With time, Skinns became about as Americanized as you can be. He loves baseball—he'll talk as long as you want about the prospects of the 2024 Atlanta Braves—and thinks that if he grew up here, he never would have played golf, such is his affinity for baseball. His family are regulars at Gwinnett Strikers games, and you only need to look at the names of his children to see how much American culture has infiltrated the Skinns family: Brayden, Bennett, Colt.
Now, with his second chance on the PGA Tour, he finds himself in the same class as players like Nick Dunlap, and Ludvig Aberg, and Akshay Bhatia, and Nicolai Hojgaard—about to take his maiden voyage at the PGA Tour's flagship event. He marveled at players like Dunlap, and the incredible opportunity that he would have loved to experience himself 20 years ago, and at others like Scottie Scheffler who stopped briefly on the KFT while Skinns was there, and seemed to have all the composure and maturity required for the big stage immediately, as if he had no need to spend the long years accumulating the wisdom it takes people like him to crack the code.

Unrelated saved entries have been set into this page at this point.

Formula	Symmetry	Method	Result
Pd₂In₂Sn	P3̄m1, #164	PBEsol	N(E) within ~0.2 eV of E_F 0.255 states/eV per atom; modulus of rigidity (Hill average) 38.09 GPa; VRH Young's modulus 102.0 GPa; C11 148.5 GPa; C12 84.80 GPa; C13 74.60 GPa
PdNi	Pm3̄m, #221	LDA	N(E) within ~0.2 eV of E_F 1.642 states/eV per atom; average Fermi velocity 3.087 10⁵ m/s; highest spin magnetic moment among all atomic sites 0.000 Bohr magnetons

Computed values

Compound; Symmetry; Case; Theory; Remark; Result
rhombohedral LaYPS; R3m; neutral native Y interstitial, 52-site supercell; rev-vdW-DF2; -; electronic DOS in a window of about ±0.4 eV centered on the Fermi energy 0.410 states/eV per atom
rhombohedral Ti2W2C3; R3m; Hf on the Ti site (3-fold site), on 1 of 8 sublattice sites; vdW-DF3-opt1; doubtful: it includes the strain energy of another functional's geometry; substitutional energy 0.17 eV
cubic CaLaZnIn(110) surface; F-43m; film 10.7 angstroms in thickness; PET-OMAD-S (machine-learned potential); -; E_surf 0.65 J m⁻²
monoclinic ScBiS2(010) surface; C2/c; film 5.5 angstroms in thickness; AM05; -; electron affinity 4.07 eV
monoclinic Ca4IrPt(001) surface; C2/c; film 5.2 angstroms in thickness; DFT (r2SCAN); -; electronic DOS in a window of about ±0.2 eV centered on the Fermi energy 0.497 states/eV per atom
CsCl-type RuSi; Pm-3m; In substituting for Si, 1 in 16; DFT-PBEsol; -; electronic DOS in a window of about ±0.4 eV centered on the Fermi energy 0.163 states/eV per atom
monoclinic K2Ti2O5 (potassium dititanate); C2/m; (010) facet, film 5.7 angstroms in thickness; DFT-PBEsol; -; electron affinity 1.77 eV
cubic Ti2VIr; Fm-3m; -; LAK; -; magnetic moment per atom 0.49 μB/atom
orthorhombic PtSi; Pnma; Sc substituting for Pt, 1 in 16; PET-MAD-S 1.6 (machine-learned potential); -; substitutional energy 0.78 eV
tetragonal MgZnSn2As4; I-4; Ga on the Sn site (site 1 of 2), on 1 of 10 sublattice sites; MS2; doubtful: it includes the strain energy of another functional's geometry; substitutional energy 0.31 eV
triclinic SiO2 (silica); P1; Fe on the Si site (site 4 of 4), on 1 of 8 sublattice sites; MVS; -; "net spin magnetic moment per cell 4 μB; largest single-site spin moment (m_max) 3.357 μB"
monoclinic Mg4TiSiO8; C2/m; -; hybrid DFT (HSE06); -; "calculated maximum gap around the Fermi energy 4.518 eV; calculated E_LUMO − E_HOMO 4.518 eV"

Q: What does LDA give for Ir₂ZnGa (P4/mmm)?
A: The E_f is -0.3 eV per atom.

But in strange ways, the respect is mutual. Viktor Hovland, whose experience is about as far removed from Skinns' path as could be imagined in the professional world, was effusive on players who show his kind of long term resilience.
"I've seen him around there, and he had a chance to win Honda a couple weeks ago I think I saw. So he's obviously a great player," Hovland said. "I think the guys that persist without getting some sort of results for a long time, they're kind of looked at as maybe losers, or they're kind of delusional like, 'hey, why do you keep playing, why don't you do something else, you're clearly not on a path to where you want to get?' So, the guys who persist and they end up successful in the future, that's really cool."
That's Skinns' great skill: Enduring. On the eve of his Sawgrass debut, he retains the optimism that has kept the engines turning for all these years, with a dash of some classic English realism thrown in.
"I'm not going to change the shape of my game now," he said. "I'm 42. I'm not going to all of the sudden become this top-5 ball striker in the world or anything like that. I've just got to get better at what I do. It's kind of like polishing the bowling ball ... but I guess that's the beauty of golf. There's no reason why I can't get better at 42."